## [EXERCISE GOAL]
Below are entries. Copy exactly the lines running from the line that holds "Cu -1.797 -1.825 7.778" to the line that holds "Cu 5.733 -2.013 2.55", with both ends included.

## [PROVIDED RECORDS]
Relaxed structures: Cu3AsS3Se

In Cu3AsS3Se, one Cu atom in 12 (site 1 of 2) was replaced by Ag or Cd. All runs used one cell of 32 atoms, in which the atoms and the lattice relaxed.

Cu3AsS3Se (Cm), relaxed in r2SCAN+D3(BJ)-ATM:
{"group": "Cm", "cell": {"a": 7.538, "b": 7.475, "c": 6.477, "beta": 125.23}, "sites": [["As", "2a", 0.4863, 0, 0.0081], ["Cu", "2a", 0.4963, 0.5, 0.997], ["Cu", "4b", 0.0011, 0.2648, 0.5234], ["S", "2a", 0.3659, 0, 0.2572], ["S", "4b", 0.3663, 0.2467, 0.7559], ["Se", "2a", 0.3738, 0.5, 0.269]]}

Cu3AsS3Se (Cm), relaxed in HSE06:
{"group": "Cm", "cell": {"a": 7.641, "b": 7.566, "c": 6.521, "beta": 125.41}, "sites": [["As", "2a", 0.4875, 0, 0.0084], ["Cu", "2a", 0.4957, 0.5, 0.9975], ["Cu", "4b", 0.001, 0.265, 0.5232], ["S", "2a", 0.3699, 0, 0.2499], ["S", "4b", 0.3684, 0.238, 0.7611], ["Se", "2a", 0.3653, 0.5, 0.2655]]}

Cu3AsS3Se (Cm), relaxed in HSE12s:
{"group": "Cm", "cell": {"a": 7.667, "b": 7.606, "c": 6.523, "beta": 125.54}, "sites": [["As", "2a", 0.4868, 0, 0.0076], ["Cu", "2a", 0.496, 0.5, 0.9986], ["Cu", "4b", 0.0009, 0.2642, 0.5226], ["S", "2a", 0.3724, 0, 0.2481], ["S", "4b", 0.3697, 0.2348, 0.7635], ["Se", "2a", 0.3606, 0.5, 0.2634]]}

Ag substituting for Cu (site 1 of 2) in Cu3AsS3Se (Cm), 1 in 12, relaxed in r2SCAN:
32
Lattice="7.6422 0 0.0204 -3.7916 7.6046 5.2831 -3.7916 -7.6046 5.2831" pbc="T T T"
Ag 0.025 0 0.111
Cu 5.77 -2.031 2.559
Cu 2.071 -1.806 2.558
Cu 2.071 1.806 2.558
Cu 5.77 2.031 2.559
Se -1.791 0 3.834
S -1.81 -3.816 3.942
Se 2.031 -3.815 3.892
S 2.025 0 3.913
S -1.81 3.816 3.942
Se 2.031 3.815 3.892
As 0.165 0 5.24
As -3.658 -3.776 5.262
Cu 0.041 -3.792 5.306
Cu -3.77 0 5.257
As -3.658 3.776 5.262
Cu 0.041 3.792 5.306
S -3.704 -1.908 6.539
S -3.704 1.908 6.539
S 0.131 -5.725 6.56
S 0.123 -1.871 6.578
S 0.123 1.871 6.578
S 0.131 5.725 6.56
S -3.679 -5.481 6.714
S -3.679 5.481 6.714
Cu 2.028 -2.04 7.801
Cu -1.797 -1.825 7.778
Cu -1.797 1.825 7.778
Cu 2.028 2.04 7.801
Se -5.504 0 9.062
S -1.867 0 9.122
As -3.629 0 10.494

Ag substituting for Cu (site 1 of 2) in Cu3AsS3Se (Cm), 1 in 12, relaxed in PBEsol:
32
Lattice="7.5832 0 0.0171 -3.7646 7.5419 5.2588 -3.7646 -7.5419 5.2588" pbc="T T T"
Ag 0.03 0 0.08
Cu 2.048 -1.794 2.545
Cu 2.048 1.794 2.545
Cu 5.733 -2.013 2.55
Cu 5.733 2.013 2.55
Se -1.812 0 3.811
S -1.759 -3.786 3.905
Se 1.976 -3.784 3.857
S 2.044 0 3.878
S -1.759 3.786 3.905
Se 1.976 3.784 3.857
As -3.63 -3.755 5.233
Cu -3.745 0 5.242
As 0.166 0 5.22
As -3.63 3.755 5.233
Cu 0.037 -3.762 5.282
Cu 0.037 3.762 5.282
S -3.683 -1.869 6.524
S -3.683 1.869 6.524
S 0.126 -5.637 6.552
S 0.115 -1.896 6.566
S 0.115 1.896 6.566
S 0.126 5.637 6.552
S -3.657 -5.489 6.692
S -3.657 5.489 6.692
Cu -1.793 -1.812 7.738
Cu -1.793 1.812 7.738
Cu 2.011 -2.024 7.758
Cu 2.011 2.024 7.758
Se -5.482 0 9
S -1.826 0 9.058
As -3.597 0 10.456

Ag substituting for Cu (site 1 of 2) in Cu3AsS3Se (Cm), 1 in 12, relaxed in r2SCAN+D3(BJ)-ATM:
32
Lattice="7.6071 0 0.0197 -3.7747 7.5697 5.2577 -3.7747 -7.5697 5.2577" pbc="T T T"
Ag 0.026 0 0.115
Cu 5.742 -2.02 2.547
Cu 2.062 -1.796 2.545
Cu 2.062 1.796 2.545
Cu 5.742 2.02 2.547
Se -1.785 0 3.815
S -1.8 -3.798 3.922
Se 2.021 -3.797 3.87
S 2.017 0 3.895
S -1.8 3.798 3.922
Se 2.021 3.797 3.87
As -3.641 -3.76 5.236
Cu -3.752 0 5.233
As 0.164 0 5.215
As -3.641 3.76 5.236
Cu 0.042 -3.775 5.278
Cu 0.042 3.775 5.278
S 0.129 -5.698 6.528
S -3.688 -1.896 6.509
S 0.122 -1.864 6.547
S -3.688 1.896 6.509
S 0.122 1.864 6.547
S 0.129 5.698 6.528
S -3.663 -5.459 6.686
S -3.663 5.459 6.686
Cu -1.791 -1.817 7.74
Cu -1.791 1.817 7.74
Cu 2.018 -2.031 7.762
Cu 2.018 2.031 7.762
Se -5.484 0 9.016
S -1.854 0 9.079
As -3.613 0 10.442

Ag substituting for Cu (site 1 of 2) in Cu3AsS3Se (Cm), 1 in 12, relaxed in HSE06:
32
Lattice="7.7179 0 0.0237 -3.8269 7.6702 5.2681 -3.8269 -7.6702 5.2681" pbc="T T T"
Ag 0.048 0 0.111
Cu 5.831 -2.04 2.549
Cu 2.082 -1.815 2.548
Cu 2.082 1.815 2.548
Cu 5.831 2.04 2.549
Se -1.755 0 3.847
Se 2.11 -3.842 3.895
S 1.982 0 3.946
Se 2.11 3.842 3.895
S -1.885 -3.841 3.961
S -1.885 3.841 3.961
As -3.697 -3.8 5.245
Cu -3.804 0 5.247
As 0.16 0 5.227
As -3.697 3.8 5.245
Cu 0.052 -3.824 5.277
Cu 0.052 3.824 5.277
S 0.134 -5.851 6.512
S -3.733 -1.972 6.506
S 0.13 -1.815 6.531
S 0.13 1.815 6.531
S -3.733 1.972 6.506
S 0.134 5.851 6.512
S -3.714 -5.488 6.663
S -3.714 5.488 6.663
Cu 2.05 -2.055 7.786
Cu -1.811 -1.832 7.768
Cu -1.811 1.832 7.768
Cu 2.05 2.055 7.786
Se -5.52 0 9.063
S -1.909 0 9.157
As -3.667 0 10.472

Cd substituting for Cu (site 1 of 2) in Cu3AsS3Se (Cm), 1 in 12, relaxed in r2SCAN:
32
Lattice="7.6634 0 0.0119 -3.8082 7.6414 5.3212 -3.8082 -7.6414 5.3212" pbc="T T T"
As 3.98 0 0.032
Cu 5.787 -2.04 2.596
Cu 2.051 -1.835 2.607
Cu 2.051 1.835 2.607
Cu 5.787 2.04 2.596
Se 1.982 -3.85 3.92
Se -1.809 0 3.872
S 2.031 0 3.937
Se 1.982 3.85 3.92
S -1.779 -3.843 3.961
S -1.779 3.843 3.961
As -3.673 -3.783 5.256
As 0.165 0 5.288
Cu 3.873 0 5.306
As -3.673 3.783 5.256
Cu 0.027 -3.809 5.365
Cu 0.027 3.809 5.365
S -3.717 -1.922 6.573
S 0.121 -1.906 6.624
S -3.717 1.922 6.573
S 0.121 1.906 6.624
S 0.105 -5.676 6.669
S 0.105 5.676 6.669
S -3.711 -5.544 6.757
S -3.711 5.544 6.757
Cu 2.036 -2.074 7.824
Cu -1.805 -1.859 7.809
Cu -1.805 1.859 7.809
Cu 2.036 2.074 7.824
Se -5.463 0 9.074
S -1.908 0 9.122
Cd -7.559 0 10.636

Cd substituting for Cu (site 1 of 2) in Cu3AsS3Se (Cm), 1 in 12, relaxed in PBEsol:
32
Lattice="7.6125 0 0.0107 -3.7837 7.582 5.283 -3.7837 -7.582 5.283" pbc="T T T"
As 3.958 0 0.039
S 0.094 -2.057 1.439
S 0.094 2.057 1.439
Cu 5.752 -2.02 2.577
Cu 2.031 -1.819 2.586
Cu 2.031 1.819 2.586
Cu 5.752 2.02 2.577
Se -1.823 0 3.839
S -1.73 -3.813 3.911
Se 1.934 -3.818 3.878
S 2.046 0 3.895
S -1.73 3.813 3.911
Se 1.934 3.818 3.878
As -3.647 -3.756 5.208
As -3.647 3.756 5.208
Cu 0.024 -3.778 5.327
Cu -3.768 0 5.263
As 0.167 0 5.254
Cu 0.024 3.778 5.327
S -3.696 -1.883 6.537
S -3.696 1.883 6.537
S 0.102 -5.611 6.637
S 0.115 -1.919 6.599
S 0.115 1.919 6.599
S 0.102 5.611 6.637
Cu 2.026 -2.058 7.764
Cu -1.802 -1.847 7.754
Cu -1.802 1.847 7.754
Cu 2.026 2.058 7.764
Se -5.431 0 8.992
S -1.886 0 9.04
Cd -7.508 0 10.55

Cd substituting for Cu (site 1 of 2) in Cu3AsS3Se (Cm), 1 in 12, relaxed in r2SCAN+D3(BJ)-ATM:
32
Lattice="7.6331 0 0.014 -3.7916 7.6032 5.2942 -3.7916 -7.6032 5.2942" pbc="T T T"
As 3.961 0 0.034
Cu 5.765 -2.03 2.584
Cu 2.043 -1.823 2.593
Cu 2.043 1.823 2.593
Cu 5.765 2.03 2.584
S -1.771 -3.824 3.943
Se 1.977 -3.831 3.901
Se -1.801 0 3.852
S 2.024 0 3.921
S -1.771 3.824 3.943
Se 1.977 3.831 3.901
As -3.657 -3.763 5.227
As -3.657 3.763 5.227
Cu 0.03 -3.788 5.338
Cu -3.772 0 5.269
As 0.165 0 5.26
Cu 0.03 3.788 5.338
S -3.7 -1.911 6.541
S -3.7 1.911 6.541
S 0.108 -5.653 6.634
S 0.122 -1.891 6.592
S 0.122 1.891 6.592
S 0.108 5.653 6.634
S -3.693 -5.513 6.724
S -3.693 5.513 6.724
Cu 2.029 -2.065 7.785
Cu -1.797 -1.847 7.77
Cu -1.797 1.847 7.77
Cu 2.029 2.065 7.785
Se -5.439 0 9.026
S -1.9 0 9.082
Cd -7.526 0 10.585

Cd substituting for Cu (site 1 of 2) in Cu3AsS3Se (Cm), 1 in 12, relaxed in HSE06:
32
Lattice="7.7181 0 0.0211 -3.829 7.6914 5.3241 -3.829 -7.6914 5.3241" pbc="T T T"
As 3.994 0 0.039
Cu 5.837 -2.063 2.613
Cu 2.072 -1.851 2.622
Cu 2.072 1.851 2.622
Cu 5.837 2.063 2.613
Se -1.757 0 3.893
S -1.867 -3.878 4.009
Se 2.073 -3.885 3.952
S 1.985 0 3.984
S -1.867 3.878 4.009
Se 2.073 3.885 3.952
As -3.7 -3.815 5.27
Cu -3.805 0 5.297
As 0.162 0 5.285
As -3.7 3.815 5.27
Cu 0.037 -3.855 5.369
Cu 0.037 3.855 5.369
S -3.732 -1.999 6.565
S 0.132 -1.847 6.565
S 0.132 1.847 6.565
S -3.732 1.999 6.565
S 0.123 -5.755 6.669
S -3.722 -5.545 6.725
S -3.722 5.545 6.725
S 0.123 5.755 6.669
Cu 2.043 -2.074 7.836
Cu -1.795 -1.854 7.812
Cu -1.795 1.854 7.812
Cu 2.043 2.074 7.836
Se -5.504 0 9.088
S -1.909 0 9.172
Cd -7.599 0 10.631

Cd substituting for Cu (site 1 of 2) in Cu3AsS3Se (Cm), 1 in 12, relaxed in HSE12s:
32
Lattice="7.7511 0 0.0253 -3.8425 7.7034 5.3247 -3.8425 -7.7034 5.3247" pbc="T T T"
As 4 0 0.035
S 3.977 -1.904 1.342
S 3.977 1.904 1.342
Cu 5.867 -2.066 2.621
Cu 2.087 -1.859 2.626
Cu 2.087 1.859 2.626
Cu 5.867 2.066 2.621
Se -1.74 0 3.902
S -1.895 -3.887 4.026
Se 2.112 -3.894 3.97
S 1.967 0 4.002
S -1.895 3.887 4.026
Se 2.112 3.894 3.97
As -3.714 -3.823 5.273
Cu -3.818 0 5.293
As 0.162 0 5.282
As -3.714 3.823 5.273
Cu 0.043 -3.872 5.375
Cu 0.043 3.872 5.375
S 0.134 -1.822 6.549
S 0.134 1.822 6.549
S -3.743 -2.032 6.559
S -3.743 2.032 6.559
S -3.73 -5.539 6.705
S -3.73 5.539 6.705
Cu 2.047 -2.07 7.838
Cu -1.795 -1.853 7.817
Cu -1.795 1.853 7.817
Cu 2.047 2.07 7.838
Se -5.535 0 9.093
S -1.92 0 9.199
Cd -7.63 0 10.626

## [SOLUTION FOR THIS PROBLEM]
Cu -1.797 -1.825 7.778
Cu -1.797 1.825 7.778
Cu 2.028 2.04 7.801
Se -5.504 0 9.062
S -1.867 0 9.122
As -3.629 0 10.494

Ag substituting for Cu (site 1 of 2) in Cu3AsS3Se (Cm), 1 in 12, relaxed in PBEsol:
32
Lattice="7.5832 0 0.0171 -3.7646 7.5419 5.2588 -3.7646 -7.5419 5.2588" pbc="T T T"
Ag 0.03 0 0.08
Cu 2.048 -1.794 2.545
Cu 2.048 1.794 2.545
Cu 5.733 -2.013 2.55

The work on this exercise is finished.